Multiobjective Control Design for Human–Machine Systems With Safety Performance Constraints

Abstract

This article studies the problem of multiobjective control design for a class of human–machine systems (HMSs) with safety performance constraints containing state constraints and input constraints. The HMSs under consideration not only monitor the human but also need to take proper actions to both the human and machine. A model of controlled hidden Markov jump system (CHMJS) is applied to represent the HMSs. Based on the CHMJS model, a sufficient condition for the practical mean square stability of the unconstrained HMSs is first derived using a stochastic Lyapunov functional. A sufficient condition for ensuring the safety performance constraints of the HMSs is also deduced by employing reachability analysis and set invariance theory.
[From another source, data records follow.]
P -6.402 1.132 13.646
P -3.201 1.132 13.646
P 0 1.132 13.646
B -8.003 2.264 13.646
B -4.802 2.264 13.646
B -1.601 2.264 13.646
P -6.402 5.659 13.646
P -3.201 5.659 13.646
P 0 5.659 13.646
B -4.802 6.79 13.646
B -1.6 6.79 13.646
B 1.601 6.79 13.646
B -6.402 0 15.247
B -3.201 0 15.247
B 0 0 15.247
P -8.003 3.395 15.247
P -4.802 3.395 15.247
P -1.6 3.395 15.247
B -6.402 4.527 15.247
B -3.201 4.527 15.247
B 0 4.527 15.247
P -4.802 7.922 15.247
P -1.6 7.922 15.247
P 1.601 7.922 15.247
P -6.402 1.132 16.848
P -3.201 1.132 16.848
P 0 1.132 16.848
B -8.003 2.264 16.848
B -4.802 2.264 16.848
B -1.601 2.264 16.848
P -6.402 5.659 16.848
P -3.201 5.659 16.848
P 0 5.659 16.848
B -4.802 6.79 16.848
B -1.6 6.79 16.848
B 1.601 6.79 16.848
B -6.402 0 18.448
B -3.201 0 18.448
B 0 0 18.448
P -8.003 3.395 18.448
P -4.802 3.395 18.448
P -1.6 3.395 18.448
B -6.402 4.527 18.448
B -3.201 4.527 18.448
B 0 4.527 18.448
P -4.802 7.922 18.448
P -1.6 7.922 18.448
P 1.601 7.922 18.448
P -6.402 1.132 20.048
P -3.201 1.132 20.048
P 0 1.132 20.048
B -8.003 2.264 20.048
B -4.802 2.264 20.048
B -1.601 2.264 20.048
P -6.402 5.659 20.048
P -3.201 5.659 20.048
P 0 5.659 20.048
B -4.802 6.79 20.048
B -1.6 6.79 20.048
B 1.601 6.79 20.048
B -6.402 0 21.649
B -3.201 0 21.649
B 0 0 21.649
P -8.003 3.395 21.649
P -4.802 3.395 21.649
P -1.6 3.395 21.649
B -6.402 4.527 21.649
B -3.201 4.527 21.649
B 0 4.527 21.649
P -4.802 7.922 21.649
P -1.6 7.922 21.649
P 1.601 7.922 21.649
P -0.002 1.134 23.249
B -8.003 2.259 23.243
P -6.401 5.662 23.242
P -0.005 5.665 23.243
B 1.597 6.79 23.243
P -6.403 1.126 23.282
P -3.201 1.133 23.252
B -4.803 2.262 23.261
B -1.603 2.265 23.255
P -3.202 5.657 23.25
B -4.799 6.793 23.253
B -1.605 6.798 23.257
B -3.202 -0.001 24.85
P -8.011 3.385 24.841
B -6.408 4.506 24.819
B -0.005 4.524 24.829
P 1.602 7.916 24.849
B -6.398 9.035 24.835
P -4.802 3.391 24.872
P -1.6 3.397 24.867
B -3.199 4.536 24.853
P -4.793 7.914 24.871
P -1.609 7.93 24.872
B -3.205 9.053 24.914
B -7.987 2.226 26.412
P -6.381 5.652 26.42
P -0.027 5.684 26.44
B 1.597 6.74 26.413
P 0.003 1.128 26.464
P -3.192 1.181 26.463
B -4.833 2.241 26.483
B -1.574 2.287 26.488
P -3.189 5.66 26.477
B -4.799 6.768 26.451
B -1.613 6.817 26.477
P -6.424 1.099 26.584
B -6.379 4.293 27.737
B -0.027 4.319 27.733
B -6.39 8.741 27.714
B -0.03 8.82 27.705
B -3.137 4.433 27.893
P -8.016 3.377 28.04
P -4.691 3.412 28.073
P 1.573 7.826 28.095
P -1.659 7.941 28.144
P -1.575 3.369 28.224
P -4.829 7.754 28.19
B -6.551 0.019 28.357
O -4.589 2.655 29.471
O -6.753 0.618 29.652
Dy -0.167 0.868 30.158
Dy -0.148 7.288 30.448
Dy -6.71 2.843 30.458
Dy -3.562 4.986 30.533
O -2.213 0.395 30.608
O -1.434 5.564 30.592
O -5.865 4.822 30.741
O 0.705 2.653 30.946
O -5.88 8.666 31.783
Dy -3.585 1.46 31.863
O 0.994 6.135 31.936
Dy -0.423 4.269 32.021
Dy -3.559 8.713 31.977
O -2.826 3.61 32.13
O -1.248 8.319 32.062
O -5.859 1.83 32.203
Dy -6.315 6.351 32.225
O -3.957 6.498 32.163
O -2.509 0.735 33.644
O 0.486 2.771 33.657
Dy 0.102 7.448 33.701
Dy -0.153 0.572 33.846
O -5.747 4.726 33.797
Dy -3.408 5.062 33.874
O -7.459 0.332 34.038
O -1.037 5.372 33.955
Dy -6.858 2.662 34.086
O 2.373 7.383 34.149
Dy -0.422 3.757 35.454
O -4.086 6.498 35.495
O -0.917 8.23 35.495
O -2.833 3.693 35.623
Dy -3.209 1.397 35.666
O -5.497 1.813 35.705
Dy -6.377 5.871 35.662
O -0.807 1.521 35.834
O -7.721 3.936 35.835
Dy -3.164 8.613 35.876
O -0.789 5.086 37.243
O 2.135 7.208 37.163
Dy -3.183 5.259 37.252
O -7.698 0.678 37.37
Dy -6.599 2.796 37.468
Dy -0.196 7.324 37.469
O -5.495 4.918 37.568
Dy -0.41 0.337 37.684
O -2.8 0.51 37.694
O -2.524 7.442 37.775
O -5.475 1.659 39.1
O -2.785 4.075 39.102
Dy -6.83 6.036 39.06
O -7.701 3.785 39.23
O -0.758 1.903 39.313
Dy -0.384 4.199 39.272
Dy -3.619 8.776 39.273
O 0.525 6.422 39.442
O -5.905 8.151 39.442
Dy -3.173 1.839 39.482
O -5.705 5.247 40.85
O -2.736 7.298 40.77
Dy -6.346 2.936 40.859
O -2.559 0.202 40.976
Dy -0.195 0.534 41.075
Dy -3.4 5.062 41.075
O -7.434 0.868 41.175
O -1.093 4.875 41.303
Dy -0.453 7.185 41.291
O -4.061 2.823 41.381
O -0.887 1.994 42.7
O -7.359 3.708 42.709
Dy -3.611 8.278 42.664
O -6.062 8.21 42.835
Dy -3.197 1.331 42.865
Dy -6.412 5.93 42.853
O 0.908 6.332 42.908
Dy 0.045 4.12 43.048
O -1.305 8.464 43.022
O -3.995 6.022 43.07
O -7.25 0.612 44.381
O -4.36 2.655 44.387
Dy -0.045 0.748 44.49
O -1.287 5.27 44.609
O -2.312 0.422 44.779
Dy -6.651 2.819 44.758
Dy -0.155 7.4 44.81
O -6.02 5.066 44.914
Dy -3.612 4.917 45.029
O 0.603 2.952 45.084
Dy -3.808 1.577 46.189
O -1.442 8.477 46.172
Dy -0.483 4.315 46.325
O 0.996 6.068 46.342
O -5.995 8.587 46.256
Dy -3.583 8.784 46.322
O -4.122 6.514 46.434
O -2.508 3.451 46.511
Dy -6.356 6.528 46.479
O -5.988 1.845 46.621

The strained slab of Ia-3 Dy2O3(110) alone (40 Dy and 60 O atoms), relaxed in r2SCAN+rVV10:
100
Lattice="3.201 9.0539 0 -9.6031 0 0 0 0 30.24" pbc="T T F"
O -4.381 2.725 6.835
O -7.352 0.59 6.906
Dy 0.071 0.824 7.064
O -1.573 5.559 7.121
O -2.196 0.217 7.182
Dy -6.543 2.745 7.22
Dy -0.251 7.321 7.23
Dy -3.702 4.766 7.369
O -6.007 4.911 7.435
O 0.594 2.832 7.454
Dy -3.578 1.474 8.484
O 0.856 6.22 8.649
Dy -0.499 4.287 8.744
O -6 8.623 8.746
O -1.303 8.326 8.771
Dy -3.649 8.71 8.845
O -2.753 3.63 8.992
O -4.05 6.428 8.951
O -5.888 1.841 9.061
Dy -6.376 6.318 9.053
O -2.549 0.72 10.435
O 0.402 2.788 10.366
Dy 0.043 7.486 10.492
O -5.806 4.725 10.595
Dy -0.247 0.558 10.702
Dy -3.434 5.078 10.684
O -1.079 5.404 10.742
O -7.543 0.368 10.9
Dy -6.915 2.662 10.89
O 2.264 7.341 10.97
Dy -0.477 3.772 12.257
O -4.141 6.513 12.298
O -0.971 8.245 12.298
O -2.888 3.708 12.426
Dy -3.264 1.411 12.469
O -5.552 1.828 12.508
Dy -6.432 5.886 12.465
O -0.861 1.535 12.637
O -7.775 3.95 12.638
Dy -3.218 8.627 12.679
O -0.844 5.101 14.046
O 2.081 7.223 13.966
Dy -3.237 5.274 14.054
O -7.752 0.693 14.173
Dy -6.653 2.811 14.271
Dy -0.25 7.339 14.272
O -5.549 4.933 14.371
Dy -0.465 0.351 14.487
O -2.855 0.524 14.497
O -2.578 7.456 14.578
O -5.53 1.674 15.903
O -2.84 4.09 15.905
Dy -6.884 6.051 15.863
O -7.756 3.799 16.033
O -0.813 1.918 16.116
Dy -0.439 4.213 16.075
Dy -3.674 8.791 16.076
O 0.47 6.437 16.245
O -5.96 8.165 16.245
Dy -3.227 1.853 16.285
O -2.791 7.313 17.573
Dy -6.4 2.951 17.662
O -5.759 5.261 17.653
O -2.613 0.216 17.779
Dy -0.25 0.549 17.878
Dy -3.454 5.077 17.878
O -7.488 0.882 17.977
O -1.147 4.89 18.106
Dy -0.507 7.2 18.094
O -4.115 2.838 18.184
O -0.942 2.009 19.502
O -7.414 3.723 19.512
Dy -3.666 8.292 19.467
O -6.116 8.225 19.637
Dy -3.251 1.345 19.668
Dy -6.467 5.944 19.656
O 0.853 6.346 19.711
O -1.359 8.479 19.825
Dy -0.009 4.135 19.851
O -4.05 6.036 19.873
O -7.304 0.626 21.184
O -4.415 2.67 21.189
Dy -0.1 0.762 21.293
O -1.342 5.285 21.412
O -2.366 0.436 21.582
Dy -6.705 2.834 21.561
Dy -0.209 7.415 21.613
O -6.075 5.081 21.717
Dy -3.667 4.931 21.832
O 0.548 2.967 21.887
Dy -3.862 1.591 22.991
O -1.496 8.492 22.975
Dy -0.538 4.33 23.128
O 0.942 6.082 23.145
O -6.05 8.601 23.059
Dy -3.637 8.798 23.125
O -4.176 6.529 23.237
O -2.563 3.466 23.314
Dy -6.41 6.542 23.282
O -6.042 1.859 23.424

The interface (84 B, 40 Dy, 60 O and 84 P atoms), relaxed in r2SCAN+rVV10:
268
Lattice="3.201 9.0539 0 -9.6031 0 0 0 0 53.76" pbc="T T F"
P -6.402 1.087 6.985
P -3.201 1.087 6.985
P 0.001 1.087 6.985
P -6.402 5.614 6.985
P -3.201 5.614 6.985
P 0 5.614 6.985
B -8.002 2.029 7.456
B -4.801 2.029 7.456
B -1.599 2.029 7.456
B -4.8 6.556 7.456
B -1.599 6.556 7.456
B 1.602 6.556 7.456
B -6.402 0.004 8.704
B -3.201 0.004 8.704
B 0 0.004 8.704
P -8.002 3.427 8.727
P -4.801 3.427 8.727
P -1.6 3.427 8.727
B -6.402 4.531 8.704
B -3.201 4.531 8.704
B 0 4.531 8.704
P -4.801 7.954 8.727
P -1.6 7.954 8.727
P 1.601 7.954 8.727
P -6.401 1.128 10.324
P -3.2 1.128 10.324
P 0.001 1.128 10.324
B -8.002 2.262 10.337
B -4.801 2.262 10.337
B -1.599 2.262 10.337
P -6.401 5.655 10.324
P -3.2 5.655 10.324
P 0.001 5.655 10.324
B -4.801 6.789 10.337
B -1.599 6.789 10.337
B 1.602 6.789 10.337
B -6.402 0 11.931
B -3.201 0 11.931
B 0 0 11.931
P -8.003 3.395 11.931
P -4.802 3.395 11.931
P -1.6 3.395 11.931
B -6.402 4.527 11.931
B -3.201 4.527 11.931
B 0 4.527 11.931
P -4.802 7.922 11.931
P -1.6 7.922 11.931
P 1.601 7.922 11.931
P -6.402 1.132 13.531
P -3.201 1.132 13.531
P 0 1.132 13.531
B -8.003 2.264 13.531
B -4.802 2.264 13.531
B -1.601 2.264 13.531
P -6.402 5.659 13.531
P -3.201 5.659 13.531
P 0 5.659 13.531
B -4.802 6.79 13.531
B -1.6 6.79 13.531
B 1.601 6.79 13.531
B -6.402 0 15.132
B -3.201 0 15.132
B 0 0 15.132
P -8.003 3.395 15.132
P -4.802 3.395 15.132
P -1.6 3.395 15.132
B -6.402 4.527 15.132
B -3.201 4.527 15.132
B 0 4.527 15.132
P -4.802 7.922 15.132
P -1.6 7.922 15.132
P 1.601 7.922 15.132
P -6.402 1.132 16.732
P -3.201 1.132 16.732
P 0 1.132 16.732
B -8.003 2.264 16.732
B -4.802 2.264 16.732
B -1.601 2.264 16.732
P -6.402 5.659 16.732
P -3.201 5.659 16.732
P 0 5.659 16.732
B -4.802 6.79 16.732
B -1.6 6.79 16.732
B 1.601 6.79 16.732
B -6.402 0 18.333
B -3.201 0 18.333
B 0 0 18.333
P -8.003 3.395 18.333
P -4.802 3.395 18.333
P -1.6 3.395 18.333
B -6.402 4.527 18.333
B -3.201 4.527 18.333
B 0 4.527 18.333
P -4.802 7.922 18.333
P -1.6 7.922 18.333
P 1.601 7.922 18.333
P -6.402 1.132 19.933
P -3.201 1.132 19.933
P 0 1.132 19.933
B -8.003 2.264 19.933
B -4.802 2.264 19.933
B -1.601 2.264 19.933
P -6.402 5.659 19.933
P -3.201 5.659 19.933
P 0 5.659 19.933
B -4.802 6.79 19.933
B -1.6 6.79 19.933
B 1.601 6.79 19.933
B -6.402 0 21.534
B -3.201 0 21.534
B 0 0 21.534
P -8.003 3.395 21.534
P -4.802 3.395 21.534
P -1.6 3.395 21.534
B -6.402 4.527 21.534
B -3.201 4.527 21.534
B 0 4.527 21.534
P -4.802 7.922 21.534
P -1.6 7.922 21.534
P 1.601 7.922 21.534
P -6.403 1.128 23.131
P -3.203 1.133 23.13
P 0.001 1.137 23.117
B -7.996 2.269 23.135
B -4.806 2.269 23.143
B -1.604 2.266 23.119
P -3.203 5.66 23.139
P 0 5.661 23.134
B -1.603 6.788 23.135
B 1.604 6.782 23.139
P -6.4 5.65 23.175
B -4.803 6.787 23.155
B -6.404 0.005 24.729
P -7.99 3.398 24.749
P -1.603 3.4 24.719
B -3.212 4.536 24.743
B 0.009 4.516 24.722
P -1.606 7.914 24.744
P 1.606 7.899 24.748
B -6.408 9.031 24.678
B 0.002 9.025 24.708
P -4.806 3.398 24.762
B -6.398 4.534 24.819
P -4.809 7.919 24.775
P 0.011 1.124 26.249
B -1.601 2.203 26.249
P -6.394 1.134 26.334
P -3.203 1.12 26.303
B -8.014 2.231 26.303
B -4.787 2.249 26.34
P -3.225 5.728 26.37
P 0.013 5.682 26.351
B -4.851 6.819 26.448
B -1.586 6.792 26.359
B 1.63 6.774 26.371
P -6.408 5.615 26.528
B 0.022 4.221 27.535
B -3.244 4.279 27.567
B 0.013 8.822 27.629
B -6.391 8.902 27.623
B -3.128 9.014 27.783
P -1.627 3.328 27.874
P -8.058 3.195 28.043
P -1.582 7.889 28.034
P -4.787 3.271 28.054
P 1.644 7.944 28.069
P -4.738 8.089 28.06
B -6.467 4.363 28.274
O -6.561 4.817 29.618
O -4.751 7.488 29.551
Dy -2.982 2.558 30.303
Dy -6.019 0.044 30.397
Dy -0.091 4.35 30.407
O -2.184 4.759 30.523
Dy -6.851 6.803 30.521
O -3.986 0.634 30.757
O -0.955 2.277 30.795
O 0.649 6.367 30.846
O -7.068 1.377 31.73
Dy -3.462 5.658 31.93
O -4.155 3.428 31.959
O 2.297 8.461 32.043
Dy -6.399 3.553 32.059
O -2.527 7.771 32.133
Dy 0.027 8.069 32.06
Dy 0.234 1.442 32.323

Subsequently, a bilinear matrix inequality-based control design is presented to guarantee both the practical mean square stability and safety performance constraints of the HMSs. A multiobjective optimization problem (MOP) is then formulated to determine a feedback controller for the human and a human-assistance controller for the machine such that both the practical mean square stability and safety performance constraints as well as the less human intervention can be satisfied. An algorithm that mixes the multiobjective particle swarm optimization and linear matrix inequality technique is developed to solve this MOP. Finally, a lane departure example is given to illustrate its effectiveness.